Hybrid-Electric Suburban

Across North America all stops have been pulled. Industry, government and academia have not only rolled up their sleeves, but they have united in a single effort. Under the sponsorship of the Department of Energy (DOE), General Motors and Yahoo!, attention has been turned to designing and building a full size hybrid-electric SUV that will provide true utility and comfort for the real-world end-user.

The Future Truck Program (as it's officially called), it is now in the second year of its scheduled four year program. In 1999, the D.O.E. selected 15 universities from across the United States and Canada to participated in Future Truck. GM then provided each of the 15 universities from across the United States and Canada with a new 1500 4WD Suburban and $10,000 in seed money. The mandate given these universities was to design a reliable hybrid-electric SUV/truck platform with a high degree of consumer appeal and acceptability.

Each hybrid-electric Suburban had to be user friendly. The hybrid-electric non-conventional propulsion systems had to be transparent to the end-user. Once a year for the next 4-years, these universities along with their Suburbans have and will continue to compete against one another in a series of 12-events. So what is a hybrid-electric vehicle? It's defined as a vehicle that has one or more energy or propulsion systems that provides power to the vehicle. The other defining element is that at least one of those systems must be electric.

The two top priorities (as identified by the DOE and GM) that each university team would first need to address were 1) improving fuel economy, and 2) reducing greenhouse gases. Two other events that each university team would compete in that will be of interest to the RV towing enthusiast were the Trailer Towing competition and even the Off-Road competition. The complete list of events also included: Qualifying and Handling (breaking, handling and center of gravity); Consumer Appeal; Safety (where the design modifications in compliance with the Federal Motor Vehicle Safety Standards); Reducing Tail Pipe Emissions; Acceleration; a Written Design Report; and Vehicle Inspection.

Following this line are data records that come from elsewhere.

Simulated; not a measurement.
{"formula": "Tl3Ba2PaS6", "space_group": "C2/m", "property": "Bader charges", "method": {"name": "r²SCAN+rVV10, with Bader's analysis of the density", "program": "our DFT code", "known_error": "In our tests on over 100 crystals, our DFT code's and VASP's mean charges of an element differed by 0.01 e in the median, and by about 0.3 e at most, in perchlorates, where our DFT code's match a calculation with all the electrons."}, "notes": ["A Bader charge is not an oxidation state: in a salt it's usually smaller, and in an alloy it also counts how the atoms share the space.", "Our own script averages the atoms' charges, and gives any maximum of the density on a bond between two like atoms of a non-metal or metalloid to those atoms.", "The values leave out spin–orbit coupling.", "The remaining notes are on the crystal's structure and ground state.", "Few compounds of Pa have been made, so a missing competing phase is likelier than usual.", "The gap in r²SCAN+rVV10 is typically 20 to 30% too narrow, by our tests.", "With spin–orbit coupling a gap in r²SCAN+rVV10 is usually too narrow, so it needn't be nearer the real one than the gap without."], "values": {"mean_charges_e": {"Tl": 0.58, "Ba": 1.48, "Pa": 2.32, "S": -1.17}, "mean_basin_volumes_Å3": {"Tl": 32.7, "Ba": 27.3, "Pa": 18.9, "S": 31.4}}, "structure": {"cell": {"a": 7.651, "b": 13.155, "c": 7.567, "beta": 109.02}, "sites": [["Tl", "2a", 0, 0, 0], ["Tl", "4g", 0, 0.3357, 0], ["Ba", "4h", 0, 0.1664, 0.5], ["Pa", "2d", 0, 0.5, 0.5], ["S", "4i", 0.2868, 0, 0.7236], ["S", "8j", 0.2132, 0.3576, 0.7091]], "relaxed_in": "r²SCAN+rVV10", "starting_structure": "a calculated one from the Alexandria database"}, "ground_state": {"method": "r²SCAN+rVV10", "program": "our DFT code", "energy_above_hull_meV_per_atom": 0, "magnetic_order": "none"}, "run_times": {"this_property": ["Our DFT code, r²SCAN+rVV10 single point with Bader charges (12 atoms, 5×5×5 k-mesh): 22 s on 16 vCPUs (Intel Xeon)."]}}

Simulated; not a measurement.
{"subject": "A step of wet etching: the Si–H bond of SiH(SiH₃)₂–H, attacked in water by F⁻, with 1 further water molecule", "context": "The cluster is a free molecule that stands for one site of silicon, with no lattice to hold it. The etchant is met in ammonium fluoride and buffered HF. Clusters and etchants are crossed systematically, so this needn't be a workable etch, and one step's rate isn't a film's etch rate.", "cluster_smiles": "[SiH3][SiH:1]([SiH3])[H:2]", "etchant_smiles": "[F-:3]", "numbered_atoms": "1 is the centre, 2 leaves it, and 3 or an atom like it attacks. Protons on N, O, S and halogens are free to move, so the names are of the starting forms.", "total_charge": -1, "method": {"search": "A learned potential (OrbMol-v2), with a correction for the solvent that we fitted to DFT, searched at random for the complexes, intermediates and saddles, with protons passing directly or by way of the other molecules. It kept only paths on which the named etchant breaks the named bond, though a water may bind the centre too, and which leave the cluster's other bonds whole. So an attack by another of the molecules, on another bond or on a capping group may be faster. Most of that search ran on a quicker network that we taught to copy the potential, which then refined the lowest. All structures are closed shells, so no path by way of radicals, or of the solid's own electrons and holes, was searched.", "structures_and_vibrations": "B3LYP-D4 in PySCF, in a C-PCM continuum of water with SMD's radii (but at least 2 Å for metals), then converged the lowest candidates, followed each saddle downhill to both its ends by relaxations in short steps, and gave the vibrations, by differences of its forces. Its basis is def2-SVP on H to F, and def2-TZVP on heavier atoms without the main groups' f functions, with diffuse functions on N, chalcogens and halogens. Every structure, vibration and energy here is from DFT or beyond. B3LYP-D4 can misjudge two unlike saddles by 30 kJ/mol against ωB97M-V, so one that it passed over may be lower in that method.", "energies": "Final energies are single points by PySCF, in the def2-TZVPD basis with density fitting, in SMD's continuum of water at 25 °C, with SMD18's radii for Br and I and at least 2 Å for each metal. Elements past Kr have def2's scalar-relativistic core potentials, and there is no other relativity, no spin–orbit coupling and no counterpoise correction. The second continuum is C-PCM, with 1.2 times the van der Waals radii (1.32 Å for H, and at least 2.4 Å for metals) and no surface tensions. The values in a vacuum are on the same structures. There most ions with two or more negative charges don't bind their last electrons, which only the basis holds in. CCSD(T) is a composite estimate of its basis limit in a vacuum, with ωB97M-V's solvation energy added: Hartree–Fock in quadruple zeta, MP2's correlation extrapolated from triple and quadruple zeta (both by PySCF), and Psi4's DLPNO-CCSD(T) less its local MP2 in triple zeta, with its normal cut-offs, but for a tight one on pairs and looser ones on triples. The bases are jun-cc-pV(n+d)Z for H, B to F and Al to Cl, cc-pwCVnZ for the d block, and aug-cc-pwCVnZ less its highest diffuse shell for the heavier p block, with core potentials from Cu on. The d block's outer cores and the heavier p block's d shells are correlated, and other cores are frozen. On 14 small reactions of ours, the local approximation was 0.014 eV (0.6% of their mean size) from canonical CCSD(T) on average, and at most 0.04 eV (3%), and bound every complex a little too weakly.", "charges_and_bond_orders": "Charges, Wiberg's bond orders (both in intrinsic atomic orbitals) and frontier levels are ωB97M-V's in SMD. Atoms are numbered by their lines in that point's own structure, and angles are in degrees.", "free_energies": "A free energy adds to each method's energy the zero-point and thermal terms of a rigid rotor and harmonic oscillator, with Grimme's free-rotor entropy for soft modes, at 1 mol/L. Each state is the lowest arrangement that was found for it, with no symmetry number or entropy of conformers, so values are for one bond. Changes of conformer and of hydrogen bonds, the moves of protons away from an intermediate's centre or within the reactants' and products' complexes, and a metal's uptake of water are all taken to be fast.", "barriers_and_rates": "The barrier is the largest rise in free energy along the path, from the separate reactants, their complex, or any intermediate that is reached before that rise's top. B3LYP-D4, with estimated thermal terms, judges which minima off the path are so reached, and in a few cases in 1,000 a near tie there changes the barrier by 10 to 40 kJ/mol. Rates are Eyring's, with no tunnelling or recrossing. The continuum is that of pure water at 25 °C at every temperature, which is a rough stand-in for a hot or concentrated bath, and its own entropy is counted in the energy. Bringing molecules together costs a gas's entropy here, so a barrier from the separate reactants probably grows too fast with temperature, by roughly 15 kJ/mol in 100 K, and these rates give no reliable activation energy."}, "known_errors": "These calculations missed their check against measurements, in every method. On 31 measured rates of molecules in water, ωB97M-V's barriers are 14 kJ/mol (18%) off on average, which is over a hundredfold in rate. It orders 50 of 53 clearly different pairs of molecules' rates rightly, but its differences are about as far off as the measured ones are large. Against 19 etch rates of Si, Ge and their compounds, each taken as one site's barrier, it's 29 kJ/mol (31%) off, and orders only 16 of 21 clear pairs rightly, so it doesn't predict selectivities. Its 22 activation energies are 30 kJ/mol (51%) too low on average. No molecule tested an oxidation, fluoride's attack on Si, or any bond of Si or Ge but Si–O, and nothing tested HfO₂, ZrO₂, a low-k film or any III–V compound but AlN. For Si–Si and Si–H bonds, ωB97M-V's barriers are 6 kJ/mol (7%) off on average against five etch rates of silicon, in baths with no oxidant. The continuum alone hydrates a small ion too weakly, so with few waters the separate reactants lie too high, by tens of kJ/mol where there are none, and the etchant seems too reactive. In our own tests, three new searches in place of the one, with a slightly earlier way of choosing the path, moved 102 barriers by 4 kJ/mol (6%) on average, 13 of them by over 10, and by at most 26. Converging and vibrating the structures again in a triple-zeta basis on every atom moved 21 smaller cases' barriers by 1.2 kJ/mol (1.4%) on average, and by at most 4. The forces leave out the grid's response. Adding it, on a finer grid, moved 34 structures' free energies by 0.3 kJ/mol on average (0.4% of a typical barrier), and by at most 3.", "separate_reactants": {"about": "The zero of every level is the cluster alone at 1 mol/L, and the etchant together with its waters at 1 mol/L, each in the continuum.", "cluster": {"centre": "Si2", "centre's_charge": 0.2, "centre's_neighbours": [{"atoms": "Si2–H7", "group": "H, which leaves", "length_ang": 1.489, "bond_order": 0.96, "charge": -0.11}, {"atoms": "Si2–Si1", "group": "SiH₃", "length_ang": 2.347, "bond_order": 1.01, "charge": 0.4, "angle_from_the_leaving_atom": 110}, {"atoms": "Si2–Si3", "group": "SiH₃", "length_ang": 2.348, "bond_order": 1.01, "charge": 0.4, "angle_from_the_leaving_atom": 110}, {"atoms": "Si2–H8", "group": "H", "length_ang": 1.489, "bond_order": 0.96, "charge": -0.11, "angle_from_the_leaving_atom": 108}], "highest_filled_eV": -9.796, "lowest_empty_eV": 1.121}, "etchant_with_its_waters": {"molecules": "F⁻ + H₂O", "highest_filled_eV": -10.599}}, "mechanism": "associative: the centre takes a new group, and the bond 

molecules that react on heating, and 18 of 27 that leave whole, which misses. Another 5 of its slowest cases hadn't ended. No rate was checked for a precursor of Mo, Ru or Hf, on a native oxide, or for any precursor on a layer. The SiO₂ slab isn't in its lowest form, since other calculations of ours have found a form with other Si–O bonds that lies 1.6 eV lower in r²SCAN+rVV10, for one patch of 101 atoms (16 meV an atom). The values here count from the slab as it was prepared, unless they say otherwise.", "definitions": "Energies are electronic ones, in eV, with no zero-point term. A binding energy, a top and a reaction energy count from the surface and the molecule apart, and are negative where they lie lower. A reaction's top is its highest saddle, or what stands in for one, and its products may lie higher still. Its barrier is that top above the whole molecule's bound state, as it's given. No barrier was searched between that state and the gas or a path's start, so the desorption barrier is taken as the binding's size. A table of the fastest reaction's rates takes each method's own fastest at each temperature. But on a layer each reaction's way in from the gas was followed too, and gives the top where it's the harder step. A layer's loss counts from the intact layer, with any co-reactant apart. It's that of one of the better-held molecules, so a weaker one may go sooner, and the last ones later. A method that has no value for it is given r²SCAN+rVV10's in the fates. Those and the uptakes are a freshly dosed layer's, before any co-reactant. A star marks what is bound to the surface, and ·H a molecule or ligand that has taken up a hydrogen.", "rates": {"about": "Rates are by transition-state theory, from each named method's energies on r²SCAN+rVV10's structures, with a value for each temperature. The spread is the range of the methods' logarithms. rev-vdW-DF2 and optB88-vdW are close kin, so their agreement shows little. Gases are ideal, with their translation, rigid rotation, symmetry number and spin. Calculated vibrations are r²SCAN+rVV10's harmonic ones, of the whole molecule and of the surface's light atoms that it engages. A small imaginary one counts as real, and any under 50 cm⁻¹ is raised to that. Vibrations from the clean face are r²SCAN+rVV10's harmonic ones for the same state without the inhibitor, so they leave out any entropy that crowding takes. Estimated vibrations come from a rule of ours, which turns a gas's rigid motions into soft vibrations and is fitted to calculated ones, so their prefactors are only typical ones. On 919 calculated states, most of them outside that fit, it misses the free energy's thermal part by 12% on average (about 13-fold in a rate at 280 °C), and by far more with bulky ligands, so it's shifted to match a like calculated state where there is one. Every site is taken to cover 0.2 nm², to match the calculated one, to ignore its neighbours and to trap each molecule that strikes it while it's empty. Desorption follows from that by detailed balance. “At once” marks a constant over kT/h, about 10¹³ s⁻¹, where this theory fails and no spread is given. A reaction's rate is how fast an unreacted site is converted for good, if that were its only reaction. A product can fall back until its by-product leaves, or until a further step uses it up, which is assumed to take a second. Only the time that a site spends unreacted is counted, so a rate can exceed that step's. A layer's group that leaves as a molecule counts as lost only once it's in the gas. An H atom that splits off an arriving molecule on a metal is assumed not to return. The rate includes the wait for a molecule, so it can't exceed the collisions, and methods that all reach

At the end of the first round of competitions, West Virginia University (WVU) tied with the University of Maryland for first place (over all). Third and fourth places went to Virginia Tech and the University of California at Davis, respectively. In the towing competition WVU finished second behind Georgia Tech. However WVU came in first in the Reduction of Green House Gases and placed well in the Off-Road and Fuel Economy competitions. Even more amazing than the 115-degree temperatures the teams found themselves competing in at the Desert Proving Grounds near Phoenix, were the ingenious hybrid-electric propulsion systems each university had come up with and the methods and extent that some teams went to in reducing the weight of the Suburban.

For example, one Suburban had been equipped to receive a hydrogen fuel cell (as soon as one becomes available). The hydrogen fuel cell will be capable of keeping the DC battery pack (that powers the DC electric motors) charged and will do so with zero emissions. Another team completely replaced the steel chassis with one fabricated from aluminum. Another design combined a battery pack for city driving and a Saturn engine as the propulsion system to keep the Suburban rolling when operating at steady-state highway speeds.

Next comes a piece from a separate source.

0.5, 0.6667, 0.4634], ["Si", 0.5, 0.1667, 0.4634], ["Si", 0.6667, 0.5, 0.4634], ["Si", 0.8333, 0.8333, 0.4634], ["Si", 0.6667, 1.0, 0.4634], ["Si", 0.8333, 0.3333, 0.4634], ["Si", 0.0, 0.6667, 0.4634], ["Si", 0.0, 0.1667, 0.4634], ["C", 0.1667, 0.6667, 0.4504], ["C", 0.3333, 0.0, 0.4504], ["C", 0.1667, 0.1667, 0.4504], ["C", 0.3333, 0.5, 0.4504], ["C", 0.5, 0.8333, 0.4504], ["C", 0.5, 0.3333, 0.4504], ["C", 0.6667, 0.6667, 0.4504], ["C", 0.8333, 0.0, 0.4504], ["C", 0.6667, 0.1667, 0.4504], ["C", 0.8333, 0.5, 0.4504], ["C", 0.0, 0.8333, 0.4504], ["C", 0.0, 0.3333, 0.4504], ["Si", 0.1667, 0.6667, 0.4112], ["Si", 0.3333, 0.0, 0.4112], ["Si", 0.1667, 0.1667, 0.4112], ["Si", 0.3333, 0.5, 0.4112], ["Si", 0.5, 0.8333, 0.4112], ["Si", 0.5, 0.3333, 0.4112], ["Si", 0.6667, 0.6667, 0.4112], ["Si", 0.8333, 0.0, 0.4112], ["Si", 0.6667, 0.1667, 0.4112], ["Si", 0.8333, 0.5, 0.4112], ["Si", 0.0, 0.8333, 0.4112], ["Si", 0.0, 0.3333, 0.4112], ["C", 1.0, 0.5, 0.3983], ["C", 0.1667, 0.8333, 0.3983], ["C", 0.0, 0.0, 0.3983], ["C", 0.1667, 0.3333, 0.3983], ["C", 0.3333, 0.6667, 0.3983], ["C", 0.3333, 0.1667, 0.3983], ["C", 0.5, 0.5, 0.3983], ["C", 0.6667, 0.8333, 0.3983], ["C", 0.5, 1.0, 0.3983], ["C", 0.6667, 0.3333, 0.3983], ["C", 0.8333, 0.6667, 0.3983], ["C", 0.8333, 0.1667, 0.3983], ["Si", 1.0, 0.5, 0.3591], ["Si", 0.1667, 0.8333, 0.3591], ["Si", 0.0, 0.0, 0.3591], ["Si", 0.1667, 0.3333, 0.3591], ["Si", 0.3333, 0.6667, 0.3591], ["Si", 0.3333, 0.1667, 0.3591], ["Si", 0.5, 0.5, 0.3591], ["Si", 0.6667, 0.8333, 0.3591], ["Si", 0.5, 1.0, 0.3591], ["Si", 0.6667, 0.3333, 0.3591], ["Si", 0.8333, 0.6667, 0.3591], ["Si", 0.8333, 0.1667, 0.3591], ["C", 0.1667, 0.6667, 0.346], ["C", 0.3333, 0.0, 0.346], ["C", 0.1667, 0.1667, 0.346], ["C", 0.3333, 0.5, 0.346], ["C", 0.5, 0.8333, 0.346], ["C", 0.5, 0.3333, 0.346], ["C", 0.6667, 0.6667, 0.346], ["C", 0.8333, 0.0, 0.346], ["C", 0.6667, 0.1667, 0.346], ["C", 0.8333, 0.5, 0.346], ["C", 0.0, 0.8333, 0.346], ["C", 0.0, 0.3333, 0.346], ["H", 0.1667, 0.6667, 0.3239], ["H", 0.3333, 0.0, 0.3239], ["H", 0.1667, 0.1667, 0.3239], ["H", 0.3333, 0.5, 0.3239], ["H", 0.5, 0.8333, 0.3239], ["H", 0.5, 0.3333, 0.3239], ["H", 0.6667, 0.6667, 0.3239], ["H", 0.8333, 0.0, 0.3239], ["H", 0.6667, 0.1667, 0.3239], ["H", 0.8333, 0.5, 0.3239], ["H", 0.0, 0.8333, 0.3239], ["H", 0.0, 0.3333, 0.3239], ["Si", 0.0022, 0.5028, 0.9998], ["Si", 0.1651, 0.832, 0.0022], ["Si", 0.9991, 0.9984, 0.0015], ["Si", 0.1642, 0.3294, 0.9996], ["Si", 0.3283, 0.6675, 0.9992], ["Si", 0.333, 0.1644, 0.0011], ["Si", 0.5005, 0.4989, 0.0008], ["Si", 0.6653, 0.8285, 0.0002], ["Si", 0.4988, 0.9994, 0.0003], ["Si", 0.6629, 0.329, 0.9995], ["Si", 0.8303, 0.6657, 0.0017], ["Si", 0.8365, 0.1645, 0.9993], ["C", 0.1655, 0.666, 0.0145], ["C", 0.3327, 0.9985, 0.014], ["C", 0.1668, 0.1655, 0.0135], ["C", 0.3314, 0.4995, 0.0113], ["C", 0.4987, 0.8318, 0.0118], ["C", 0.4993, 0.3322, 0.0134], ["C", 0.6646, 0.6645, 0.0147], ["C", 0.8311, 0.997, 0.0132], ["C", 0.6687, 0.1653, 0.0123], ["C", 0.8313, 0.4971, 0.0118], ["C", 0.9981, 0.8321, 0.0136], ["C", 0.9998, 0.3339, 0.0125], ["Si", 0.1667, 0.6663, 0.0528], ["Si", 0.3334, 0.9998, 0.0527], ["Si", 0.1669, 0.1667, 0.0524], ["Si", 0.3326, 0.4999, 0.0516], ["Si", 0.4996, 0.8331, 0.0518], ["Si", 0.5001, 0.3334, 0.0524], ["Si", 0.6663, 0.6664, 0.0529], ["Si", 0.8326, 0.9995, 0.0523], ["Si", 0.6675, 0.1666, 0.0519], ["Si", 0.8327, 0.499, 0.0519], ["Si", 0.9996, 0.8333, 0.0527], ["Si", 0.9999, 0.3336, 0.0519], ["C", 0.1667, 0.5, 0.0651], ["C", 0.3333, 0.8333, 0.0651], ["C", 0.1667, 1.0, 0.0651], ["C", 0.3333, 0.3333, 0.0651], ["C", 0.5, 0.6667, 0.0651], ["C", 0.5, 0.1667, 0.0651], ["C", 0.6667, 0.5, 0.0651], ["C", 0.8333, 0.8333, 0.0651], ["C", 0.6667, 1.0, 0.0651], ["C", 0.8333, 0.3333, 0.0651], ["C", 0.0, 0.6667, 0.0651], ["C", 0.0, 0.1667, 0.0651], ["Si", 0.1667, 0.5, 0.1043], ["Si", 0.3333, 0.8333, 0.1043], ["Si", 0.1667, 1.0, 0.1043], ["Si", 0.3333, 0.3333, 0.1043], ["Si", 0.5, 0.6667, 0.1043], ["Si", 0.5, 0.1667, 0.1043], ["Si", 0.6667, 0.5, 0.1043], ["Si", 0.8333, 0.8333, 0.1043], ["Si", 0.6667, 1.0, 0.1043], ["Si", 0.8333, 0.3333, 0.1043], ["Si", 0.0, 0.6667, 0.1043], ["Si", 0.0, 0.1667, 0.1043], ["C", 0.1667, 0.6667, 0.1174], ["C",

With the WVU team tying for first place overall, placing first in the Reduction of Greenhouse Gases, placing second in Trailer Towing and doing well in Fuel Economy, Holiday Rambler wanted to see just how close to the "real world" this particular hybrid-electric Suburban was. On a balmy August morning, with a new 27-foot Holiday Rambler Alumascape in tow, WVU set out to execute a weekend of trailer towing and camping in the Appalachian Mountains east of Morgantown, WV. The driving and towing capabilities exhibited by the WVU hybrid-electric were pretty amazing. But before we look in detail at how well these two units performed together, let's find out something about the team that heralds from the venue John Denver sings about in the song "Country Roads, Take Me Home."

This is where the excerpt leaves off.